Home

Coexistence of liberalism and protectionism in U.S.

English.news.cn   2011-10-14 21:16:01 FeedbackPrintRSS

by Yoo Seungki

SEOUL, Oct. 14 (Xinhua) -- U.S. Congress passed the free trade agreement (FTA) with South Korea on Wednesday, adopting a liberalistic trade policy to expand export to the Asia's No.4 economy.

A day earlier, another bill, known as the Currency Exchange Rate Oversight Reform Act of 2011, was approved at the U.S. Senate, heralding the world's largest economy's protectionist approach to its sluggish economy and high unemployment.

The currency bill, which threatens to punish China for so- called "currency manipulation" with retaliatory tariffs, was in the opposite side of the free trade deal that aims to abolish almost all of the tariff and non-tariff barriers over the next five years.

Experts cited political and economic conditions in the U.S. as the reason for the contradictory coexistence of liberalistic and protectionist approaches. "The bills are about politics as well as about economics. They are also related with the size of trade deficit," Jeong Young-sik, a senior research fellow at Samsung Economic Research Institute (SERI), told Xinhua on Friday.

Jeong said the U.S. needed to persuade voters into believing that economic slowdown and high unemployment stemmed from external factors such as the trade imbalance with China, as well as internal factors, including failure of economic policies, because the nation was scheduled to hold a presidential election in November next year.

He also noted that the U.S. fired an aimed shot at China, which had more trade surplus with it than South Korea due to the size of the economy, as exports became more important than ever, with little room for additional stimulus policies left.

EXPORT BOOSTER

As for the U.S., export became a major tool that may boost its sluggish economy and create jobs as Washington exhausted almost all policy options both fiscal and monetary after experiencing the deadly 2008 global financial crisis. The U.S. government's goal of doubling exports by the end of 2014 was believed to push the Congress to approve the free trade deal at a fast pace.

The implementing bill on the free trade deal was passed by a vote of 83-15 at the Senate on Wednesday. Hours earlier, the Republican-led House approved the bill in a 278-151 vote nine days after U.S. President Barack Obama sent the bill to the Capitol Hill on Oct. 3.

"Tonight's vote, with bipartisan support, will significantly boost exports that bear the proud label 'Made in America', support tens of thousands of good-paying American jobs and protect labor rights, the environment and intellectual property," Obama said in a statement.

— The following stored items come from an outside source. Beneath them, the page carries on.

crystal, space group, case, functional, remark, bulk modulus B [GPa]
magnesium vanadium oxide MgV2O4, Fd-3m, on the lattice of MgCo2O4, PET-OMat-S (machine-learned potential), -, 278
CaPb2B6O12, R-3, -, MACE-MPA-0 (machine-learned potential), -, 39
Ti-Cr-Ir compound TiCrIr6, P-6m2, -, DFT-HSE06, -, 358
rubidium potassium titanium chloride RbKTiCl6, I-4, on the lattice of RbKZrCl6, DFT-PBEsol, -, 6
ordered CoIr2Ga0.5Al0.5, P4/mmm, -, r2SCAN+rVV10, -, 264
CdMg4S2Se3, I-4m2, -, PET-OMat-S (machine-learned potential), -, 48
barium gallium germanide Ba4Ga3Ge, Pmm2, -, MACE-MPA-0 (machine-learned potential), -, 24
barium tin sulfide BaSn3S4, Cmmm, on the lattice of BaPb3S4, DFT-r2SCAN, -, 45
GaLaB2O6, R-3, on the lattice of YGaB2O6, DFT-PBEsol, -, 212
Fe-Pt-Pd compound Fe2Pt3Pd7, C2/m, -, EAM (force field), -, 236
Mn-Fe-Co-Zn compound Mn8FeCoZn2, I4/mmm, -, DFT-PBEsol, not the ground state; doubtful, 172
gamma-MoC, -, -, DFT-r2SCAN, -, 364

The deal with South Korea was estimated to increase U.S. exports by as much as 11 billion U.S. dollars a year, while creating around 70,000 new jobs when in full effect. The bilateral deal was also estimated to boost South Korea's gross domestic product (GDP) by 5.66 percent.

Opponents, however, said the trade deal was not in favor of South Korea, warning the expected economic boost may not happen. The free trade deal was originally reached in 2007, but Seoul and Washington renegotiated the deal from late 2010 as the U.S. asked for new terms for auto trade.

South Korea's ruling Grand National Party hailed the passage of the trade deal in the U.S., but opposition parties expressed hostility toward the deal, insisting on additional negotiation on the agreement to better protect domestic industries.

MISGUIDED APPROACH

The U.S. opted for a misguided approach to China by trying to impose punitive tariffs on imports from China, which were feared to trigger a trade war between the world's two leading economies and in consequence endanger global economic recovery.

"The currency bill could trigger a trade war between the two countries. The U.S. protectionism and the trade friction between the two nations may lower the global economic growth rate," Daniel Yoo, a strategist at Woori Investment & Securities in Beijing, said by phone.

Statistics showed that the Chinese Renminbi, or yuan, has appreciated more than 30 percent against the U.S. dollar since 2005 when a dollar peg was scrapped. Over the same period, the U.S. jobless rate has risen from 7 percent to 9 percent, while more than 6 million Americans lost jobs, indicating that the yuan's value has little to do with the U.S. unemployment.

The People's Bank of China (PBOC) said in a statement that China would continue its reform of the exchange rate formation mechanism and increase the flexibility of the yuan exchange rate. "The PBOC will sustain its yuan appreciation trend down the road even though the appreciating pace may not meet the the U.S. expectation," said Yoo.

The controversial currency bill was regarded as largely political as the U.S. intended to divert voters' anger over high unemployment toward external factors such as trade imbalance with China from internal factors, including failure of economic policies, ahead of the presidential election in late 2012.

For the Capital Hill, the currency bill reflected division between the Democratic-led Senate and the Republican-controlled House. House Speaker John Boehner said on Wednesday that the currency bill would lead to unintended consequences, warning the bill posed a "very severe risk" of a trade war.